6 months onwards – Keep up that dialogue with your child, use their name frequently as studies have shown that it is the first word that they understand. As children learn words they use them as placeholders in the sentences you speak in order to help understand them.

– Help children learn nouns by naming things as you use them. For example “spooon, knife” etc. If you child points at something, hold it up and tell them what it is before you give it to them.

– Don’t be shy to sing silly songs and read your child rhyming stories like “Goodnight Moon” or some of the simpler Dr Seuss books. These silly and nonsencical stories teach children a lot about language.

Toddlers – Keep up with the dialogue, the silly songs and the stories. The more you interact with your child the more developed their language centres of the brain will be.

– Try to read a story to your child every night. As you read, stop and ask questions like “What do you think will happen next?” “How do you think that the boy feels?” and any thing about the pictures in the book. I love the illustrations in children’s books there are often tiny details to be discovered in the pictures that add to the story beautifully.

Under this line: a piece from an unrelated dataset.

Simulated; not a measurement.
{"what": "The passage of one Cu atom through monolayer 1H-WS₂ with two neighbouring S vacancies in the upper face.", "series": ["Metals through monolayer 1H-WS₂ with two neighbouring S vacancies in the upper face (the metal changes)", "Cu through openings in monolayer 1H-WS₂ (the opening changes)"], "method": "Plane-wave PAW DFT in our DFT code, with a smooth cutoff about 450 eV, Gaussian smearing of 0.01 eV, a dipole correction and a search for lower electronic states at each minimum and top. Structures, and every value that names no other method, are from r²SCAN+rVV10 on Γ alone, at its own lattice constant. The values of HSE06+rVV10, rev-vdW-DF2, RPBE are single points at those structures, and not their own minima or saddles. HSE06's rVV10 has our DFT code's own fitted damping. RPBE has no dispersion. Each value under energies includes the change that r²SCAN+rVV10 gave on a Γ-centred 3×3 k-mesh. The periodic cell is neutral, with one guest, and the sheet free-standing, with no substrate, metal film or field. Energies are static, with no zero-point or thermal terms, and with collinear spin and no spin–orbit coupling.", "search": "The learned potential PET-MAD-S 1.6 proposed the structures: it dropped the atom on up to ten spots of each face (or of one, where they're alike) and put it at 16 random places in the sheet, all within 2.3 Å of the defect's middle, and relaxed 14 ways through, of which 2 had their minima relaxed in DFT. The minima and tops given here were then relaxed in r²SCAN+rVV10, with every atom free and the cell fixed, the tops by a climbing elastic band. The atom was also dropped into the widest channel in r²SCAN+rVV10 itself. The path is the lowest over all those hops, which may be joined through copies by symmetry. Hops that looked far lower than the highest weren't climbed. No path was tried on which the atom stays behind in place of one of the sheet's, so a lower route may exist.", "lab_check": "The barriers are unchecked, as we found no measured one for a metal's passage through a known opening. Against related measurements, mostly on supported sheets or bulk crystals, r²SCAN+rVV10 missed two of our marks. Taking a top under the free atom's energy plus 0.3 eV as passable, it gave 4 of 5 reported outcomes (3 of them inferred with DFT's help), but not the only one that was blocked, Au at bilayer silica. For K on graphene it gave a binding 46% (0.46 eV) stronger, and a height just over 7% lower, than those on graphite, against marks of 25% and 7%. It met our marks on 6 bond lengths in graphene's holes (1.2% off on average; 4 are EXAFS fits of N-doped carbon powders) and on adatoms' sites and magnetism (5 of 6 right, but not Co's site).", "known_errors": "The search can miss a lower path or minimum. A second one, with other random starts and twice the effort, moved 5 of 58 random cases' barriers by over 0.1 eV: one down by 0.4 eV (53%), and four up by 8 to 14%. Another learned potential led DFT to a barrier over 0.1 eV lower in 2 of 27 (by 4 to 5%), and to such a deeper minimum in 1 of 28 (by 7% of its binding). Cells about twice as large moved 10 barriers by 0.05 eV on average (1.5% of their mean, but 45% of the smallest), and their binding energies by up to 7%, though the cases that depend most on the k-mesh weren't among them. In 4 cases VASP, on the same structures, differed by up to 0.02 eV in the barrier (at most 8%) and up to 0.13 eV in the binding energy (29% of that one).", "definitions": "A minimum counts if the guest has pulled none of the sheet's atoms from its place and lies within 3.1 Å of the defect's axis, or else only where no other was found. A landing is the lowest such one that an atom dropped from that side relaxed into, which can lie within the sheet, or at which the proposed paths stopped at over 2.1 Å from the middle on that side, if the way from there has the same top. A barrier is the path's top over that landing, so it leaves out the energy to get away again afterwards. The binding energy is the free atom's and the empty sheet's, less that of the deepest minimum that counts, which needn't lie on the path. A height is over the sheet's middle plane, as that lies about the atom. The solid metal is fcc Cu.", "empty_sheet": {"cell": "W27S52", "unstrained_lattice_constant_A": 3.17, "faces_are_alike": false, "widest_straight_channel_radius_to_the_nuclei_A": 1.66, "cell_moment_muB": {"r²SCAN+rVV10": 0.0, "HSE06+rVV10": 0.0, "rev-vdW-DF2": 0.0, "RPBE": 0.0}, "highest_filled_and_lowest_empty_level_from_the_upper_vacuum_eV": {"r²SCAN+rVV10": [-5.89, -4.6], "HSE06+rVV10": [-6.15, -4.44]}, "about": "This is the lowest form that was found from starts near the plain cut. One whose atoms have hopped to other sites could be lower.", "largest_move_as_the_opening_relaxed_A": 0.27}, "free_atom_moment_muB": {"r²SCAN+rVV10": 1.0, "HSE06+rVV10": 1.0, "rev-vdW-DF2": 1.0, "RPBE": 1.0}, "energies": {"barrier_from_above_eV": {"r²SCAN+rVV10": 4.19, "HSE06+rVV10": 4.54, "rev-vdW-DF2": 4.27, "RPBE": 4.5}, "barrier_from_below_eV": {"r²SCAN+rVV10": 3.02, "HSE06+rVV10": 3.34, "rev-vdW-DF2": 3.04, "RPBE": 3.33}, "binding_energy_eV": {"r²SCAN+rVV10": 3.18, "HSE06+rVV10": 2.89, "rev-vdW-DF2": 2.79, "RPBE": 2.15}, "top_over_the_free_atom_eV": {"r²SCAN+rVV10": 1.01, "HSE06+rVV10": 1.65, "rev-vdW-DF2": 1.49, "RPBE": 2.35}, "deepest_minimum_over_the_solid_metal_eV": {"r²SCAN+rVV10": 0.96}, "top_over_the_solid_metal_eV": {"r²SCAN+rVV10": 5.15}, "deepest_minimum_over_an_adatom_on_the_perfect_sheet_eV": {"r²SCAN+rVV10": -1.73, "HSE06+rVV10": -1.93, "rev-vdW-DF2": -1.68, "RPBE": -1.61}, "top_over_an_adatom_on_the_perfect_sheet_eV": {"r²SCAN+rVV10": 2.46, "HSE06+rVV10": 2.61, "rev-vdW-DF2": 2.6, "RPBE": 2.89}}, "agreement": {"barrier_from_above": "The 4 functionals span 0.35 eV (8% of r²SCAN+rVV10's value), and agree on the sign.", "binding_energy": "The 4 functionals span 1.03 eV (32% of r²SCAN+rVV10's value), and agree on the sign.", "top_over_the_free_atom": "The 4 functionals span 1.34 eV (133% of r²SCAN+rVV10's value), and agree on the sign."}, "rates": {"about": "log₁₀ of the passages a second of an atom at the upper landing, by Arrhenius's law with an assumed, and not calculated, attempt frequency of 10¹³ per second. It leaves out getting away on the far side, and the atom's leaving by easier ways.", "at_100_C": {"r²SCAN+rVV10": -43.6, "HSE06+rVV10": -48.3, "rev-vdW-DF2": -44.7, "RPBE": -47.8, "spread_in_decades": 4.7}, "at_400_C": {"r²SCAN+rVV10": -18.4, "HSE06+rVV10": -21.0, "rev-vdW-DF2": -19.0, "RPBE": -20.7, "spread_in_decades": 2.6}}, "landing_from_above": {"height_A": 1.81, "nearest_neighbours_A": {"W": [2.55, 2.58, 2.63]}, "guest_hirshfeld_moment_muB": 0.09, "guest_bader_charge_e": 0.07, "largest_move_of_a_sheet_atom_A": 0.11, "cell_moment_muB": {"r²SCAN+rVV10": 1.0, "HSE06+rVV10": 1.0, "rev-vdW-DF2": 1.0, "RPBE": 1.0}, "highest_filled_and_lowest_empty_level_from_the_upper_vacuum_eV": {"r²SCAN+rVV10": [-4.93, -4.58], "HSE06+rVV10": [-5.2, -4.42]}}, "landing_from_below": {"height_A": -2.72, "nearest_neighbours_A": {"S": [2.22, 2.23, 2.23], "W": [2.69]}, "guest_hirshfeld_moment_muB": 0.05, "guest_bader_charge_e": 0.56, "largest_move_of_a_sheet_atom_A": 0.1, "cell_moment_muB": {"r²SCAN+rVV10": 1.0, "HSE06+rVV10": 1.0, "rev-vdW-DF2": 1.0, "RPBE": 1.0}, "highest_filled_and_lowest_empty_level_from_the_upper_vacuum_eV": {"r²SCAN+rVV10": [-4.98, -4.62], "HSE06+rVV10": [-5.19, -4.46]}}, "top_of_the_path": {"height_A": -0.21, "nearest_neighbours_A": {"S": [2.19, 2.28], "W": [2.33, 2.4, 2.62, 2.87]}, "guest_hirshfeld_moment_muB": 0.12, "guest_bader_charge_e": 0.0, "sheet_bonds_opened": ["S–W from 2.37 to 4.17 Å"], "sheet_bonds_made": ["S–W from 3.99 to 2.70 Å"], "largest_move_of_a_sheet_atom_A": 1.38, "cell_moment_muB": {"r²SCAN+rVV10": 1.0, "HSE06+rVV10": 1.0, "rev-vdW-DF2": 1.0, "RPBE": 1.0}, "highest_filled_and_lowest_empty_level_from_the_upper_vacuum_eV": {"r²SCAN+rVV10": [-5.59, -5.23], "HSE06+rVV10": [-5.88, -5.09]}, "energy_of_bending_the_sheet_alone_eV": 5.08}, "path": {"about": "From above to below, in r²SCAN+rVV10, without the finer mesh. Energies count from the landing from above, and the images' include the smearing's entropy.", "steps": [{"minimum_eV": 0.0, "height_A": 1.81, "nearest_neighbours_A": {"W": [2.55, 2.58, 2.63]}}, {"hop": "climbed", "top_eV": 4.13, "images_height_A": [1.81, 1.58, 1.14, 0.44, -0.21, -0.9, -1.62, -2.45, -2.74], "images_eV": [0.0, 0.41, 3.33, 3.9, 4.13, 3.8, 3.52, 2.21, 1.23], "images_cell_moment_muB": [1.0, 1.0, 1.0, 1.0, 1.0, 1.0, 1.0, 1.0, 1.0]}, {"minimum_eV": 1.23, "height_A": -2.74, "nearest_neighbours_A": {"S": [2.21, 2.21, 2.23], "W": [2.71]}}, {"hop": "not climbed, as it looked far lower than the highest"}, {"minimum_eV": 1.18, "height_A": -2.72, "nearest_neighbours_A": {"S": [2.22, 2.23, 2.23], "W": [2.69]}}], "crosses_this_far_from_the_axis_A": 1.3, "higher_paths_tops_eV": [5.49]}, "structures": {"about": "Cartesian positions in Å, from r²SCAN+rVV10, of the guest and of 24 of the sheet's atoms about its way.", "cell": [[14.265, 8.236, 0.0], [-14.265, 8.236, 0.0], [0.0, 0.0, 17.0]], "empty": ["W 3.93 -3.19 -0.03", "W 2.26 -0.50 -0.12", "S 3.82 -1.36 1.51", "S 3.96 -1.36 -1.60", "S -3.84 1.38 1.53", "S -3.96 1.39 -1.59", "W -0.72 -0.42 -0.20", "S 0.77 -1.39 -1.75", "W -2.30 2.25 -0.09", "S -0.82 1.36 -1.75", "W 0.70 2.21 -0.12", "S 2.15 1.24 1.50", "S 2.37 1.37 -1.62", "S 0.73 3.99 1.51", "S 0.80 4.10 -1.60", "W -2.32 -3.15 -0.02", "S -0.73 -4.01 1.53", "S -0.77 -4.12 -1.59", "W 0.80 -3.12 -0.10", "S 2.33 -4.03 1.52", "S 2.36 -4.13 -1.60", "W -3.89 -0.43 -0.02", "S -2.17 -1.25 1.49", "S -2.35 -1.36 -1.65"], "landing_from_above": ["Cu 0.70 -1.20 1.70", "W 3.94 -3.18 -0.02", "W 2.35 -0.44 -0.13", "S 3.87 -1.35 1.52", "S 3.99 -1.37 -1.61", "S -3.85 1.37 1.53", "S -3.97 1.39 -1.60", "W -0.83 -0.41 -0.19", "S 0.78 -1.36 -1.68", "W -2.31 2.23 -0.10", "S -0.80 1.38 -1.76", "W 0.73 2.20 -0.13", "S 2.22 1.29 1.52", "S 2.39 1.41 -1.64", "S 0.74 3.98 1.51", "S 0.81 4.10 -1.60", "W -2.34 -3.16 -0.01", "S -0.76 -4.03 1.56", "S -0.79 -4.12 -1.58", "W 0.77 -3.15 -0.06", "S 2.34 -4.04 1.54", "S 2.36 -4.12 -1.58", "W -3.92 -0.44 -0.02", "S -2.24 -1.26 1.52", "S -2.39 -1.37 -1.66"], "landing_from_below": ["Cu 2.41 -0.45 -2.84", "W 3.92 -3.20 -0.04", "W 2.28 -0.44 -0.15", "S 3.81 -1.34 1.47", "S 4.02 -1.40 -1.63", "S -3.84 1.37 1.55", "S -3.96 1.39 -1.58", "W -0.77 -0.43 -0.19", "S 0.72 -1.40 -1.77", "W -2.31 2.23 -0.09", "S -0.82 1.36 -1.75", "W 0.73 2.21 -0.16", "S 2.18 1.26 1.49", "S 2.39 1.45 -1.68", "S 0.74 3.98 1.50", "S 0.79 4.13 -1.61", "W -2.33 -3.16 -0.02", "S -0.73 -4.01 1.54", "S -0.79 -4.14 -1.59", "W 0.77 -3.13 -0.11", "S 2.31 -4.03 1.52", "S 2.36 -4.14 -1.60", "W -3.90 -0.44 -0.01", "S -2.18 -1.26 1.51", "S -2.38 -1.36 -1.65"], "top_of_the_path": ["Cu -0.17 -1.31 -0.21", "W 4.01 -3.27 -0.09", "W 2.35 -0.63 -0.22", "S 3.84 -1.44 1.46", "S 4.06 -1.41 -1.66", "S -3.73 1.42 1.59", "S -4.06 1.36 -1.61", "W -1.40 0.51 0.57", "S 1.09 -1.69 -1.95", "W -2.52 2.58 -0.22", "S -0.95 1.47 -1.58", "W 0.67 2.26 -0.09", "S 2.16 1.16 1.45", "S 2.31 1.32 -1.62", "S 0.69 4.02 1.51", "S 0.78 4.12 -1.61", "W -2.31 -3.21 0.06", "S -0.61 -4.05 1.47", "S -0.80 -4.17 -1.63", "W 1.02 -3.39 -0.26", "S 2.44 -4.14 1.48", "S 2.57 -4.35 -1.72", "W -4.01 -0.46 0.09", "S -2.39 -1.38 1.74", "S -2.19 -1.18 -1.27"]}, "run_times": ["relaxation with r²SCAN+rVV10 in our DFT code (3 atoms): 5 s on 8 vCPUs (AMD EPYC).", "starting structures, relaxed by the learned potential PET-MAD-S 1.6 (79 atoms): 59 s on 4 vCPUs (AMD EPYC).", "r²SCAN+rVV10 relaxations in our DFT code, with searches for lower electronic states, 27 runs (79 to 80 atoms): 67 to 295 s each on 16 vCPUs (AMD EPYC).", "a search for resting places and paths, by the learned potential PET-MAD-S 1.6 (80 atoms): 690 s on 8 vCPUs (Intel Xeon).", "r²SCAN+rVV10 climbing elastic band in our DFT code, with a search for lower electronic states at its top, 2 runs (80 atoms): 904 to 1,703 s each on 16 vCPUs (AMD EPYC).", "single points in our DFT code, with searches for lower electronic states, by r²SCAN+rVV10, rev-vdW-DF2, RPBE, 5 runs (1 to 80 atoms): 31 to 756 s each on 16 vCPUs (AMD EPYC, Intel Xeon).", "HSE06+rVV10 single point in our DFT code, started from r²SCAN+rVV10's, with searches for lower electronic states, 5 runs (1 to 80 atoms): 22 to 53 s each on one H200.", "single points in our DFT code, with searches for lower electronic states, by r²SCAN+rVV10 (79 atoms): 373 s on 16 vCPUs (AMD EPYC).", "r²SCAN+rVV10 relaxation of the solid metal in our DFT code (1 atoms): 8 s on 8 vCPUs (AMD EPYC)."]}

Preschool – Teach your child to write their name then have fun spotting the letters from their name on signs around town.

– Keep reading at night to your child… especially books that rhyme.

– Keep playing silly games and singing silly songs together.

– Don’t feel that your child needs to be reading or even knowing all the alphabet yet. Once you’re child is ready for it you will know, waiting for your child to direct their learning instead of pushing them too soon may be one of the biggest gifts you give them in life.